Fig. 1: Concept of a dielectric fiber-optic sensor for sensing localized ion mobility.

a Schematic diagram of the optical fiber sensing area. (Inset: photograph of the dielectric fiber-optic sensor). b Z-direction Poynting vectors of the bent silica microfiber at 1550 nm with a diameter of 8.8 μm calculated via numerical mode simulation software (HE₁₁ and HE₁₂ modes). For bending factor, the curvature radius (r) of the microfiber was 1.4 mm. c Transverse electric field amplitude distributions of the HE₁₂ mode of the silica microfiber calculated via numerical mode simulation software. d Schematic diagram of the transmission spectrum utilized in localized proton concentration sensing. e Schematic diagram of the sensing setup. (BBS: broadband source; OSA: optical spectrum analyzer; EW: electrochemical workstation; CE: counter electrode; RE: reference electrode; WE: working electrode. The pulse signal in Fig. 1e is a schematic.
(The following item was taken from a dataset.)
[0.0, 0.0, 19.56], [0.0, 7.81, 19.56], [0.0, 2.34, 19.56], [1.65, 0.0, 21.22], [5.53, 0.0, 21.22], [1.94, 5.08, 21.5], [5.24, 5.08, 21.5], [7.17, 7.61, 23.07], [0.01, 2.55, 23.07], [3.59, 5.08, 23.15], [3.59, 2.74, 23.15], [3.59, 7.42, 23.15], [5.25, 5.08, 24.81], [1.93, 5.08, 24.81], [5.49, 0.06, 25.0], [1.66, 0.12, 25.13], [3.59, 2.61, 26.64], [3.6, 7.56, 26.64], [7.08, 0.18, 26.71], [0.11, 7.66, 26.65], [7.08, 2.51, 26.65], [1.46, 0.32, 28.5], [5.39, 0.14, 28.31], [1.93, 15.22, 7.16], [5.24, 15.23, 7.15], [0.0, 17.67, 8.82], [0.0, 12.79, 8.81], [3.59, 15.23, 8.8], [3.59, 12.89, 8.8], [3.59, 17.57, 8.79], [5.25, 15.23, 10.46], [1.93, 15.23, 10.47], [5.53, 10.15, 10.71], [1.65, 10.15, 10.71], [3.59, 12.7, 12.39], [3.59, 17.76, 12.39], [0.0, 10.15, 12.38], [0.0, 17.97, 12.38], [0.0, 12.49, 12.38], [1.65, 20.31, 14.04], [5.53, 20.31, 14.04], [1.94, 15.23, 14.32], [5.24, 15.23, 14.32], [0.0, 17.77, 15.97], [0.0, 12.69, 15.97], [3.59, 15.23, 15.97], [3.59, 12.89, 15.97], [3.59, 17.57, 15.97], [5.24, 15.23, 17.63], [1.94, 15.23, 17.63], [5.53, 20.31, 17.91], [1.65, 20.31, 17.91], [3.59, 12.69, 19.56], [3.59, 17.77, 19.56], [0.0, 10.15, 19.56], [0.0, 17.97, 19.56], [0.0, 12.49, 19.56], [1.65, 10.15, 21.22], [5.53, 10.15, 21.22], [1.94, 15.23, 21.5], [5.24, 15.23, 21.5], [0.01, 17.79, 23.13], [7.17, 12.68, 23.12], [3.59, 15.23, 23.16], [3.59, 12.89, 23.17], [3.59, 17.57, 23.16], [5.23, 15.24, 24.85], [1.95, 15.23, 24.85], [5.52, 10.04, 25.13], [1.69, 10.1, 24.99], [3.65, 12.57, 26.67], [3.53, 17.92, 26.67], [0.11, 9.99, 26.71], [7.14, 18.14, 26.81], [0.04, 12.34, 26.8], [1.8, 10.03, 28.31], [5.73, 9.86, 28.5], [7.04, 10.26, 53.33], [2.54, 13.45, 53.33], [4.79, 11.86, 52.78], [3.59, 15.24, 51.29], [6.05, 13.65, 51.08], [3.54, 10.06, 51.08], [1.2, 11.86, 51.29], [4.79, 11.85, 49.1], [2.41, 13.52, 49.17], [7.18, 10.19, 49.17], [3.6, 10.17, 47.09], [5.99, 13.54, 47.09], [1.2, 11.86, 47.07], [4.8, 11.86, 45.04], [7.17, 10.16, 45.04], [2.42, 13.56, 45.04], [2.4, 8.47, 45.03], [1.2, 11.86, 43.0], [5.99, 13.56, 42.98], [3.59, 10.16, 42.98], [2.39, 13.54, 40.91], [0.01, 10.17, 40.91], [0.01, 15.24, 40.89], [1.2, 11.85, 38.86], [3.61, 10.18, 38.85], [5.98, 13.54, 38.85], [5.99, 8.47, 38.85], [2.4, 8.47, 36.82], [0.01, 10.15, 36.8], [2.4, 13.56, 36.8], [6.0, 13.58, 34.76], [3.62, 10.13, 34.79], [5.99, 8.45, 34.7], [0.01, 15.24, 32.59], [2.33, 13.45, 32.85], [0.07, 10.28, 32.77], [4.82, 11.88, 32.7], [3.59, 15.24, 31.17], [3.6, 10.16, 30.86], [5.82, 13.65, 30.57], [2.25, 3.49, 53.33], [4.94, 6.69, 53.33], [0.0, 5.09, 52.78], [5.99, 8.47, 51.29], [1.26, 6.89, 51.08], [5.93, 3.3, 51.08], [3.59, 5.09, 51.29], [0.01, 5.09, 49.1], [4.8, 6.75, 49.17], [2.39, 3.42, 49.17], [5.99, 3.4, 47.09], [1.2, 6.77, 47.09], [3.6, 5.09, 47.07], [0.01, 5.09, 45.04], [2.39, 3.39, 45.04], [4.81, 6.79, 45.04], [4.79, 1.7, 45.03], [3.6, 5.09, 43.0], [1.21, 6.79, 42.98], [5.98, 3.39, 42.98], [4.79, 6.77, 40.91], [2.41, 3.4, 40.91], [2.4, 8.47, 40.89], [3.6, 5.09, 38.86], [6.01, 3.41, 38.85], [1.19, 6.77, 38.85], [1.2, 1.7, 38.85], [4.79, 1.7, 36.82], [2.4, 3.39, 36.8], [4.79, 6.79, 36.8], [1.17, 6.76, 34.77], [6.02, 3.42, 34.77], [1.2, 1.72, 34.7], [2.39, 8.39, 32.7], [4.82, 6.79, 32.59], [2.37, 3.39, 32.59], [0.0, 5.09, 32.56], [6.09, 8.69, 30.77], [6.08, 3.3, 30.58], [1.11, 6.87, 30.58], [4.65, 17.03, 53.33], [0.15, 20.22, 53.33], [2.4, 18.63, 52.78], [1.2, 1.7, 51.29], [3.65, 0.12, 51.08], [1.14, 16.83, 51.08], [5.99, 18.62, 51.29], [2.4, 18.62, 49.1], [0.02, 20.29, 49.17], [4.78, 16.96, 49.17], [1.2, 16.94, 47.09], [3.6, 0.0, 47.09], [5.99, 18.62, 47.07], [2.4, 18.63, 45.04], [4.78, 16.92, 45.04], [0.02, 0.02, 45.04], [0.01, 15.24, 45.03], [5.99, 18.62, 43.0], [3.6, 0.02, 42.98], [1.2, 16.93, 42.98], [0.0, 0.0, 40.91], [4.8, 16.94, 40.91], [4.79, 1.7, 40.89], [5.99, 18.62, 38.86], [1.22, 16.95, 38.85], [3.58, 0.0, 38.85], [3.6, 15.24, 38.85], [0.01, 15.24, 36.82], [4.79, 16.92, 36.8], [0.01, 0.02, 36.8], [3.57, 0.04, 34.78], [1.2, 16.9, 34.76], [3.6, 15.24, 34.81], [4.81, 1.79, 32.7], [7.12, 20.21, 32.76], [4.87, 17.03, 32.86], [2.37, 18.6, 32.7], [1.1, 1.5, 30.78], [1.37, 16.84, 30.57], [3.59, 0.01, 30.86]], "relaxed_positions_A": [[1.93, 5.07, 7.16], [5.24, 5.07, 7.15], [0.0, 7.52, 8.82], [0.0, 2.63, 8.81], [3.59, 5.08, 8.8], [3.59, 2.73, 8.8], [3.59, 7.42, 8.79], [5.25, 5.07, 10.46], [1.93, 5.07, 10.47], [5.53, 20.3, 10.71], [1.65, 20.3, 10.71], [3.59, 2.55, 12.39], [3.59, 7.6, 12.39], [0.0, 0.0, 12.38], [0.0, 7.82, 12.38], [0.0, 2.34, 12.38], [1.65, 10.15, 14.04], [5.53, 10.15, 14.04], [1.94, 5.08, 14.32], [5.24, 5.08, 14.32], [0.0, 7.61, 15.97], [0.0, 2.54, 15.97], [3.59, 5.08, 15.97], [3.59, 2.74, 15.97], [3.59, 7.42, 15.97], [5.24, 5.08, 17.63], [1.94, 5.08, 17.63], [5.53, 10.15, 17.91], [1.65, 10.15, 17.91], [3.59, 2.54, 19.56], [3.59, 7.61, 19.56], [0.0, 0.0, 19.56], [0.0, 7.81, 19.56], [0.0, 2.34, 19.56], [1.65, 0.0, 21.22], [5.53, 0.0, 21.22], [1.94, 5.08, 21.5], [5.24, 5.08, 21.5], [7.17, 7.61, 23.12], [0.01, 2.54, 23.12], [3.59, 5.08, 23.14], [3.59, 2.74, 23.15], [3.59, 7.41, 23.14], [5.25, 5.08, 24.8], [1.93, 5.08, 24.8], [5.48, 0.06, 24.98], [1.69, 0.12, 25.09], [3.59, 2.58, 26.69], [3.59, 7.59, 26.69], [7.1, 0.16, 26.69], [0.1, 7.66, 26.65], [7.09, 2.5, 26.64], [1.48, 0.28, 28.47], [5.43, 0.12, 28.31], [1.93, 15.22, 7.16], [5.24, 15.23, 7.15], [0.0, 17.67, 8.82], [0.0, 12.79, 8.81], [3.59, 15.23, 8.8], [3.59, 12.89, 8.8], [3.59, 17.57, 8.79], [5.25, 15.23, 10.46], [1.93, 15.23, 10.47], [5.53, 10.15, 10.71], [1.65, 10.15, 10.71], [3.59, 12.7, 12.39], [3.59, 17.76, 12.39], [0.0, 10.15, 12.38], [0.0, 17.97, 12.38], [0.0, 12.49, 12.38], [1.65, 20.31, 14.04], [5.53, 20.31, 14.04], [1.94, 15.23, 14.32], [5.24, 15.23, 14.32], [0.0, 17.77, 15.97], [0.0, 12.69, 15.97], [3.59, 15.23, 15.97], [3.59, 12.89, 15.97], [3.59, 17.57, 15.97], [5.24, 15.23, 17.63], [1.94, 15.23, 17.63], [5.53, 20.31, 17.91], [1.65, 20.31, 17.91], [3.59, 12.69, 19.56], [3.59, 17.77, 19.56], [0.0, 10.15, 19.56], [0.0, 17.97, 19.56], [0.0, 12.49, 19.56], [1.65, 10.15, 21.22], [5.53, 10.15, 21.22], [1.94, 15.23, 21.5], [5.24, 15.23, 21.5], [0.01, 17.8, 23.18], [7.17, 12.66, 23.18], [3.59, 15.23, 23.16], [3.59, 12.89, 23.17], [3.59, 17.57, 23.16], [5.23, 15.24, 24.83], [1.95, 15.23, 24.83], [5.5, 10.04, 25.09], [1.7, 10.1, 24.97], [3.65, 12.53, 26.72], [3.54, 17.94, 26.72], [0.09, 10.0, 26.69], [7.15, 18.12, 26.77], [0.03, 12.34, 26.76], [1.76, 10.04, 28.31], [5.71, 9.88, 28.47], [7.04, 10.26, 53.31], [2.54, 13.46, 53.31], [4.79, 11.86, 52.77], [3.59, 15.24, 51.27], [6.05, 13.66, 51.06], [3.53, 10.07, 51.07], [1.2, 11.86, 51.27], [4.79, 11.86, 49.08], [2.41, 13.52, 49.15], [7.17, 10.19, 49.15], [3.6, 10.17, 47.07], [5.99, 13.54, 47.08], [1.2, 11.86, 47.05], [4.79, 11.86, 45.02], [7.17, 10.16, 45.02], [2.42, 13.56, 45.02], [2.4, 8.47, 45.02], [1.2, 11.86, 42.99], [5.99, 13.56, 42.97], [3.59, 10.16, 42.97], [2.39, 13.54, 40.89], [0.01, 10.17, 40.89], [0.01, 15.24, 40.87], [1.2, 11.86, 38.84], [3.61, 10.18, 38.84], [5.98, 13.54, 38.84], [5.99, 8.47, 38.83], [2.4, 8.47, 36.81], [0.01, 10.16, 36.78], [2.4, 13.56, 36.79], [6.0, 13.58, 34.72], [3.62, 10.13, 34.73], [5.99, 8.45, 34.71], [0.01, 15.24, 32.59], [2.33, 13.45, 32.82], [0.07, 10.27, 32.74], [4.83, 11.9, 32.68], [3.6, 15.24, 31.13], [3.62, 10.16, 30.8], [5.81, 13.65, 30.53], [2.25, 3.49, 53.31], [4.94, 6.69, 53.31], [0.0, 5.09, 52.77], [5.99, 8.47, 51.27], [1.26, 6.89, 51.06], [5.93, 3.3, 51.07], [3.59, 5.09, 51.27], [0.01, 5.09, 49.08], [4.8, 6.76, 49.15], [2.39, 3.42, 49.15], [5.99, 3.41, 47.07], [1.2, 6.77, 47.08], [3.6, 5.09, 47.05], [0.01, 5.09, 45.02], [2.39, 3.39, 45.02], [4.81, 6.79, 45.02], [4.79, 1.7, 45.02], [3.6, 5.09, 42.99], [1.21, 6.79, 42.97], [5.98, 3.39, 42.97], [4.79, 6.78, 40.89], [2.41, 3.4, 40.89], [2.4, 8.47, 40.87], [3.6, 5.09, 38.84], [6.01, 3.41, 38.84], [1.19, 6.77, 38.84], [1.2, 1.7, 38.83], [4.79, 1.7, 36.81], [2.4, 3.39, 36.78], [4.79, 6.79, 36.79], [1.17, 6.75, 34.73], [6.02, 3.42, 34.73], [1.2, 1.72, 34.71], [2.39, 8.4, 32.68], [4.82, 6.79, 32.57], [2.37, 3.38, 32.57], [0.01, 5.09, 32.52], [6.09, 8.66, 30.77], [6.08, 3.3, 30.54], [1.11, 6.88, 30.54], [4.64, 17.03, 53.31], [0.15, 20.22, 53.31], [2.39, 18.63, 52.77], [1.2, 1.7, 51.27], [3.65, 0.12, 51.06], [1.14, 16.83, 51.07], [5.99, 18.63, 51.27], [2.4, 18.63, 49.08], [0.02, 20.29, 49.15], [4.78, 16.96, 49.15], [1.2, 16.94, 47.07], [3.59, 0.0, 47.08], [5.99, 18.63, 47.05], [2.4, 18.63, 45.02], [4.78, 16.93, 45.02], [0.02, 0.03, 45.02], [0.01, 15.24, 45.02], [5.99, 18.63, 42.99], [3.6, 0.02, 42.97], [1.2, 16.93, 42.97], [0.0, 0.01, 40.89], [4.8, 16.94, 40.89], [4.79, 1.71, 40.87], [5.99, 18.62, 38.84], [1.22, 16.95, 38.84], [3.58, 0.0, 38.84], [3.6, 15.24, 38.83], [0.01, 15.24, 36.81], [4.79, 16.92, 36.78], [0.0, 0.02, 36.79], [3.57, 0.04, 34.73], [1.19, 16.9, 34.72], [3.59, 15.24, 34.8], [4.8, 1.78, 32.68], [7.12, 20.21, 32.74], [4.86, 17.03, 32.82], [2.37, 18.58, 32.68], [1.1, 1.52, 30.77], [1.38, 16.83, 30.53], [3.57, 0.01, 30.8]], "largest_force_eV_per_A": 0.014}, "notes_on_the_results": {"warnings": ["Cs₂PtCl₆'s bare levels, and so the dipole, are those of its partly filled plane, and may be far from a real surface's. So may the line-up, where the crystals hardly bond.", "r²SCAN all but closes Sc₂Te₃'s gap, so its edges are less sure.", "In r²SCAN's narrower gaps the two crystals' bands overlap, so charge that passes between them may make the offsets too small."]}, "run_times": ["structure search with the learned potential PET-MAD and D3 (228 atoms): 389 s on 16 vCPUs (AMD EPYC).", "r²SCAN+rVV10 potentials and edges of a bulk crystal in our DFT code, 2 runs (9 to 20 atoms): 8 to 26 s each on 16 vCPUs (AMD EPYC, Intel Xeon).", "HSE06 band edges of a bulk crystal in our DFT code (9 atoms): 10 s on 16 vCPUs (AMD EPYC).", "HSE06 band edges of a bulk crystal in our DFT code (20 atoms): 36 s on 60 vCPUs (AMD EPYC).", "r²SCAN+rVV10 relaxation of a slab in our DFT code, 3 runs (108 to 228 atoms): 222 to 1,687 s each on 16 vCPUs (Intel Xeon).", "r²SCAN+rVV10 single point of a slab in our DFT code (228 atoms): 556 s on 60 vCPUs (Intel Xeon).", "r²SCAN+rVV10 single point of a slab in our DFT code, 2 runs (108 to 120 atoms): 183 to 277 s each on 16 vCPUs (Intel Xeon)."]}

During electrolysis, protons and hydroxyl ions were produced at the two electrodes and diffused towards the middle of the electrolyte). f pH sensitivity of the optical microfiber sensor without an interface. Ion interference: extra ions introduced during the pH regulation process. These ions caused changes in the refractive index of the solution, thereby affecting the measurement results of the sensor’s pH responses. Apparent pH sensitivity: the pH sensitivity of the sensor when sodium hydroxide or hydrochloric acid was added to the solution, which included refractive index interference caused by the extra ions. Actual pH sensitivity: the pH sensitivity subtracted the ‘ion interference’ from the ‘apparent pH sensitivity with ion interference’